**ASSIGNED TASK**. The lines below starting at the line containing "substituting for Ta, 1" and ending at the line containing "(lithium lead niobium" are to be repeated exactly, with both ends kept and nothing else added.

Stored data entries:
========

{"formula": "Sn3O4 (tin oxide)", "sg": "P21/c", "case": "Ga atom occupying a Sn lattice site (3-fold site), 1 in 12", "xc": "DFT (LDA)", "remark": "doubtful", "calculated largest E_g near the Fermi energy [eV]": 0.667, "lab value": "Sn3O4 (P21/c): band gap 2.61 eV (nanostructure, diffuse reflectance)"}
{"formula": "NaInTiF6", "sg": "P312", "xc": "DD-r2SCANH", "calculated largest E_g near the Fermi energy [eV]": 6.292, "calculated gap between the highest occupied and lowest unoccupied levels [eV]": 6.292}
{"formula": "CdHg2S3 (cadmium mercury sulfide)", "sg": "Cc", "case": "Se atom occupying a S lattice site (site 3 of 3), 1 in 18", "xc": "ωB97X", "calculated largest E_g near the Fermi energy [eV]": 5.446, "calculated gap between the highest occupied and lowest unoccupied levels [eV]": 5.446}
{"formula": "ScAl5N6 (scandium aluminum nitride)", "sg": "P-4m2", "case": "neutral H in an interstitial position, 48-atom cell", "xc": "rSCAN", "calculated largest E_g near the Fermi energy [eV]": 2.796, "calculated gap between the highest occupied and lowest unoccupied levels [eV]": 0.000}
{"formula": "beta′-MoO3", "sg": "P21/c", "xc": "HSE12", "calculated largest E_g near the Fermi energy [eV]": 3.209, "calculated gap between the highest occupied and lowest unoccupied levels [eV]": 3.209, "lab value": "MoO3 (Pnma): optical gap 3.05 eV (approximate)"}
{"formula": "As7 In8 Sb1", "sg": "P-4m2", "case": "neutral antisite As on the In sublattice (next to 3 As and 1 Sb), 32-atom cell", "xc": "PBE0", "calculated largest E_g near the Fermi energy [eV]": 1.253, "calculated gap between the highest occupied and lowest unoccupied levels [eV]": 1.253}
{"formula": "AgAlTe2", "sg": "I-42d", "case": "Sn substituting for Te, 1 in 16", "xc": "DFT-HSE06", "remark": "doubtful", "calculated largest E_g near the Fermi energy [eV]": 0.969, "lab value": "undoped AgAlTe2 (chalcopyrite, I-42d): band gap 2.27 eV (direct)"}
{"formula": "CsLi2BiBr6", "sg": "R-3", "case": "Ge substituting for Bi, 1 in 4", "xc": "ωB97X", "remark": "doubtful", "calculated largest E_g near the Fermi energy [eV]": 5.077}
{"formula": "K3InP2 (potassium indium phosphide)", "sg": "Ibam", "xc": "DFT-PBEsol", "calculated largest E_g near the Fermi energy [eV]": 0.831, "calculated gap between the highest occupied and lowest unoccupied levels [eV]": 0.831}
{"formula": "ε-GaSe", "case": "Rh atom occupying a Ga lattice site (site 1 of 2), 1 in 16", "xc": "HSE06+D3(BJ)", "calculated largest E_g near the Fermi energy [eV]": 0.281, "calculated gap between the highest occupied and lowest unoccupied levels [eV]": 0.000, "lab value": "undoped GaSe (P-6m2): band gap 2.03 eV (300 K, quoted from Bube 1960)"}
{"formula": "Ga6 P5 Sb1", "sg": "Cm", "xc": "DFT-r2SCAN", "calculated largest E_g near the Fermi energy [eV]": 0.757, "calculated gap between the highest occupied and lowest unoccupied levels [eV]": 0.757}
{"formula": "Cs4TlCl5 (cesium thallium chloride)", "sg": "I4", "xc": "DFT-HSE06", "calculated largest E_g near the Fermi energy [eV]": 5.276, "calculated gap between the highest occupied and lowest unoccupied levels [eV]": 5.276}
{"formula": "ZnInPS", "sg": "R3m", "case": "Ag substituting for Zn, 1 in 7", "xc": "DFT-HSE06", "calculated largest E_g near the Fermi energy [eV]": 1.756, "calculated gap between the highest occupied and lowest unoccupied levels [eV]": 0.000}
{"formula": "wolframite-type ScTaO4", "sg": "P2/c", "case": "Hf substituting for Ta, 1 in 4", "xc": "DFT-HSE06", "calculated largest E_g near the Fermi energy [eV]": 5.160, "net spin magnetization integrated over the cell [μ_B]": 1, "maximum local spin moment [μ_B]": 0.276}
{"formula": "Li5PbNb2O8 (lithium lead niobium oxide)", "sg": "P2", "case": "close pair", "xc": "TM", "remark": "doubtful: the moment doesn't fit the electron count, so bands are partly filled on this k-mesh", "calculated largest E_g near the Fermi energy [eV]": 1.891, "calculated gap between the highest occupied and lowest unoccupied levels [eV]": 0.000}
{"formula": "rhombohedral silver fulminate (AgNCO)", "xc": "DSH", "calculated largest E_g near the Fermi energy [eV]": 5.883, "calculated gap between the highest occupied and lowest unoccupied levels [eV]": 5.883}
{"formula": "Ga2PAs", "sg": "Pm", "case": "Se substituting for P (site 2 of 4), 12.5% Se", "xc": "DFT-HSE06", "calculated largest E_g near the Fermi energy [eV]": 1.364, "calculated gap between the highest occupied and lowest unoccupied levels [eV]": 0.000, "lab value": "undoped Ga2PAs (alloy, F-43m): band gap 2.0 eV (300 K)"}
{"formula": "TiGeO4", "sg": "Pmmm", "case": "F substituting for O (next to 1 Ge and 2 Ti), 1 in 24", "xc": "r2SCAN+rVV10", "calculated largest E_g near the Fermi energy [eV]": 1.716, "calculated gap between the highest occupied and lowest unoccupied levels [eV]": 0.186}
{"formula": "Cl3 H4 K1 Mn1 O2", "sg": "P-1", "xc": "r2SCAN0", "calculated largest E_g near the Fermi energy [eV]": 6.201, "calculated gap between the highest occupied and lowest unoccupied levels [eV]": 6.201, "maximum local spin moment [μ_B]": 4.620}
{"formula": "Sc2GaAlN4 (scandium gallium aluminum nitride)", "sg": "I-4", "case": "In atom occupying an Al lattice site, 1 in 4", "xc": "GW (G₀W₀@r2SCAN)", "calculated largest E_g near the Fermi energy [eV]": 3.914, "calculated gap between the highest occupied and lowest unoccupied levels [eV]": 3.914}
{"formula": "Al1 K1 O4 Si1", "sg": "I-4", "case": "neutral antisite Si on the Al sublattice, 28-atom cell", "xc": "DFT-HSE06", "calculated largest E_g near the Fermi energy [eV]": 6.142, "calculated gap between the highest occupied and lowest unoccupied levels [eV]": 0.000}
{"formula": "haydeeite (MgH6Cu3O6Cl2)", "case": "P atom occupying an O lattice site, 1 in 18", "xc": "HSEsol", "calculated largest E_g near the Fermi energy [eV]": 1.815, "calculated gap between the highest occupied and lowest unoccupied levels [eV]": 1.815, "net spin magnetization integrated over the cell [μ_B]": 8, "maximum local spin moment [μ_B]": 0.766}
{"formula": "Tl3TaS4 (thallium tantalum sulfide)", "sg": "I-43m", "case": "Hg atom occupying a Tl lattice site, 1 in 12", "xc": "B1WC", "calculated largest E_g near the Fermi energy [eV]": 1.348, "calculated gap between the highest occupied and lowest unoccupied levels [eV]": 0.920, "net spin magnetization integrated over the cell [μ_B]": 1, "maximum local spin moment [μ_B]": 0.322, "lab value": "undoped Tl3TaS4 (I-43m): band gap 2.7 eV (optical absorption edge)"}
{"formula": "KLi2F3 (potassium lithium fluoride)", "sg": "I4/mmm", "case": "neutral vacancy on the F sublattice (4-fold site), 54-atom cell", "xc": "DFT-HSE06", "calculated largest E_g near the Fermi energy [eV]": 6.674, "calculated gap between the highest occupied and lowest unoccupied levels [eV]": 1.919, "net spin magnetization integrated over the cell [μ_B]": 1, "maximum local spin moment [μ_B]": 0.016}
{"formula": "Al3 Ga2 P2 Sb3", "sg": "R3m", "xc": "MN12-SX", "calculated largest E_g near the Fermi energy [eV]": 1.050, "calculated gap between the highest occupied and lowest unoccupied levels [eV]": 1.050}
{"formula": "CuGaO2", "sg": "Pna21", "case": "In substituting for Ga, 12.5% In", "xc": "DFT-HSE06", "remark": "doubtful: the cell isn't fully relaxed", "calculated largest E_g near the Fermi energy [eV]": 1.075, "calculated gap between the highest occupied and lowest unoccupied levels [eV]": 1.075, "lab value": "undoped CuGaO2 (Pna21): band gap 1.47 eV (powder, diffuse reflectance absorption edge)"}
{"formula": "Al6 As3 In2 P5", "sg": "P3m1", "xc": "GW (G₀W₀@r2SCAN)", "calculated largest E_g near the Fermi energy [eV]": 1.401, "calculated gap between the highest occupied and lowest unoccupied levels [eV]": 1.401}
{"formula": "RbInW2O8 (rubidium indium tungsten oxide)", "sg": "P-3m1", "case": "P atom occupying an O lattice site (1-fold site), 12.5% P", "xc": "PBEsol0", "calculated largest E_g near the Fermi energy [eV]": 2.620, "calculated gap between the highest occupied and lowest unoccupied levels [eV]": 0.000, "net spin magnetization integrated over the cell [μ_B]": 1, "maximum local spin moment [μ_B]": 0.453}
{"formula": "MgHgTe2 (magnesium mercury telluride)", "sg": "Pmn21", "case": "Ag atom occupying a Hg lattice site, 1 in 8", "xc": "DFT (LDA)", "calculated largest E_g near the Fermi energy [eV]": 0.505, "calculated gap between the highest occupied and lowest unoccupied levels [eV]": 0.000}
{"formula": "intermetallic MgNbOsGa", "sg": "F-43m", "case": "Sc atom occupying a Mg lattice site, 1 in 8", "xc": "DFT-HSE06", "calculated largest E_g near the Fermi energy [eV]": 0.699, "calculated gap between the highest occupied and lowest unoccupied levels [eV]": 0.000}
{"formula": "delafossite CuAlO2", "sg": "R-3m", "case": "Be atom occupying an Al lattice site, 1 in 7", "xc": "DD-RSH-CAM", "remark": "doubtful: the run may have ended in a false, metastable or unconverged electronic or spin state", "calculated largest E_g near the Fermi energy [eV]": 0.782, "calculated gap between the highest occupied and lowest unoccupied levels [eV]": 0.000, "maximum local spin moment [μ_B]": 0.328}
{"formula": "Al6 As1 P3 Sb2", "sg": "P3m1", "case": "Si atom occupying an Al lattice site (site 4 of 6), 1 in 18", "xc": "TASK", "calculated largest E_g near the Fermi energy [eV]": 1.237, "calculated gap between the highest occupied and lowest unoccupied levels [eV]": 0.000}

========

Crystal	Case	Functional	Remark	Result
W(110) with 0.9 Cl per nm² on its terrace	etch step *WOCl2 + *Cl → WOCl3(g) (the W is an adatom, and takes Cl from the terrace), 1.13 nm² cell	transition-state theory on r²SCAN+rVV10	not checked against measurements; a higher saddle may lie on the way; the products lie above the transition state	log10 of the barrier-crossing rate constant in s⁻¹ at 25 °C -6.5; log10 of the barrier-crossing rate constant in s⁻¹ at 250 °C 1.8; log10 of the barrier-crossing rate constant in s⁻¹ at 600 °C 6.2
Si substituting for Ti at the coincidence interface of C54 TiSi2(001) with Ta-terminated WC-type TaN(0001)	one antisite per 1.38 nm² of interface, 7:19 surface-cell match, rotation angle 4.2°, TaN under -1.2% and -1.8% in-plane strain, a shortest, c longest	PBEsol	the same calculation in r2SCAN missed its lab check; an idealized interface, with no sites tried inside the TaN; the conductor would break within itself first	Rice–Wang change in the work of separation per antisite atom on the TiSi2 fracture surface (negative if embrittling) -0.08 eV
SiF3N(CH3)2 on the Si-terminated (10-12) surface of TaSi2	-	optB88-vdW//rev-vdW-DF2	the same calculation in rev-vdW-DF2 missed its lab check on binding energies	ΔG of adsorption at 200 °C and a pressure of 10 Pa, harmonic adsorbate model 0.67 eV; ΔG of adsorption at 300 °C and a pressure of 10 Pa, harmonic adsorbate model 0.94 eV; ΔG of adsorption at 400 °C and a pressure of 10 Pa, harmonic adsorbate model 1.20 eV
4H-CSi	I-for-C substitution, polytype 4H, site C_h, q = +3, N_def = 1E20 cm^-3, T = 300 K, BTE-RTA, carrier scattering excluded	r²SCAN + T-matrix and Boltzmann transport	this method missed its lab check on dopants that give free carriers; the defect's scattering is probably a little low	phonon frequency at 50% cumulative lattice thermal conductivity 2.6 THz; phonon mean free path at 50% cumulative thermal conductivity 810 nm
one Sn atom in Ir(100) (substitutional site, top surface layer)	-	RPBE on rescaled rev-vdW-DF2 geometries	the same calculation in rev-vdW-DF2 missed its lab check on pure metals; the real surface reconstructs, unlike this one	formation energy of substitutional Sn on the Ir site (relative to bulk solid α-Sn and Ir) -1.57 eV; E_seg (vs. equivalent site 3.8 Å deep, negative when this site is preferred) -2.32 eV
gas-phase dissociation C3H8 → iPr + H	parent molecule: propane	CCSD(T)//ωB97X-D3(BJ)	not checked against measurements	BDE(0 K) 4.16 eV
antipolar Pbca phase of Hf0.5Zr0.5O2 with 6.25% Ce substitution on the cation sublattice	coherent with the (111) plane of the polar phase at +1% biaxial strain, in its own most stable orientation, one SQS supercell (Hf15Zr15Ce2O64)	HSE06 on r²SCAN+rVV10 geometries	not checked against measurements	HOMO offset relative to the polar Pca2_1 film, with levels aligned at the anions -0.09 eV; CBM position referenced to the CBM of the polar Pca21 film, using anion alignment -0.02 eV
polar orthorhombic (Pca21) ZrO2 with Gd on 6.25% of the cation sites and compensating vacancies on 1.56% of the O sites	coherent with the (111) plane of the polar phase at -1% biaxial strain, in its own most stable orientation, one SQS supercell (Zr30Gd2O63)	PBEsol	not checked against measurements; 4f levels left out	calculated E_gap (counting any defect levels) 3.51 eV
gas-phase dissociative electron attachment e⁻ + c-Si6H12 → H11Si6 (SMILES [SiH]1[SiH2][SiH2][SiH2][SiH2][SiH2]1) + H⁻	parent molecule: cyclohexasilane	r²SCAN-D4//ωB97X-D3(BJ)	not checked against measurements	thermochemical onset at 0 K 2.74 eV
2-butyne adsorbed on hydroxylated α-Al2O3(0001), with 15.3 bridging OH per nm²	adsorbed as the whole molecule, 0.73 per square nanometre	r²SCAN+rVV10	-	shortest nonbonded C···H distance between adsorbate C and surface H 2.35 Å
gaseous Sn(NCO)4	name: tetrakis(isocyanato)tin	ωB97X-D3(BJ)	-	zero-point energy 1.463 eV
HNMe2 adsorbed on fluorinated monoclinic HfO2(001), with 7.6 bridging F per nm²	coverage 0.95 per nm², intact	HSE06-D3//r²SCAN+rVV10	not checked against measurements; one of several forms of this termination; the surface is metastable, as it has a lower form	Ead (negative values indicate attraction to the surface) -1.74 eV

========

**REPLY**.
{"formula": "wolframite-type ScTaO4", "sg": "P2/c", "case": "Hf substituting for Ta, 1 in 4", "xc": "DFT-HSE06", "calculated largest E_g near the Fermi energy [eV]": 5.160, "net spin magnetization integrated over the cell [μ_B]": 1, "maximum local spin moment [μ_B]": 0.276}
{"formula": "Li5PbNb2O8 (lithium lead niobium oxide)", "sg": "P2", "case": "close pair", "xc": "TM", "remark": "doubtful: the moment doesn't fit the electron count, so bands are partly filled on this k-mesh", "calculated largest E_g near the Fermi energy [eV]": 1.891, "calculated gap between the highest occupied and lowest unoccupied levels [eV]": 0.000}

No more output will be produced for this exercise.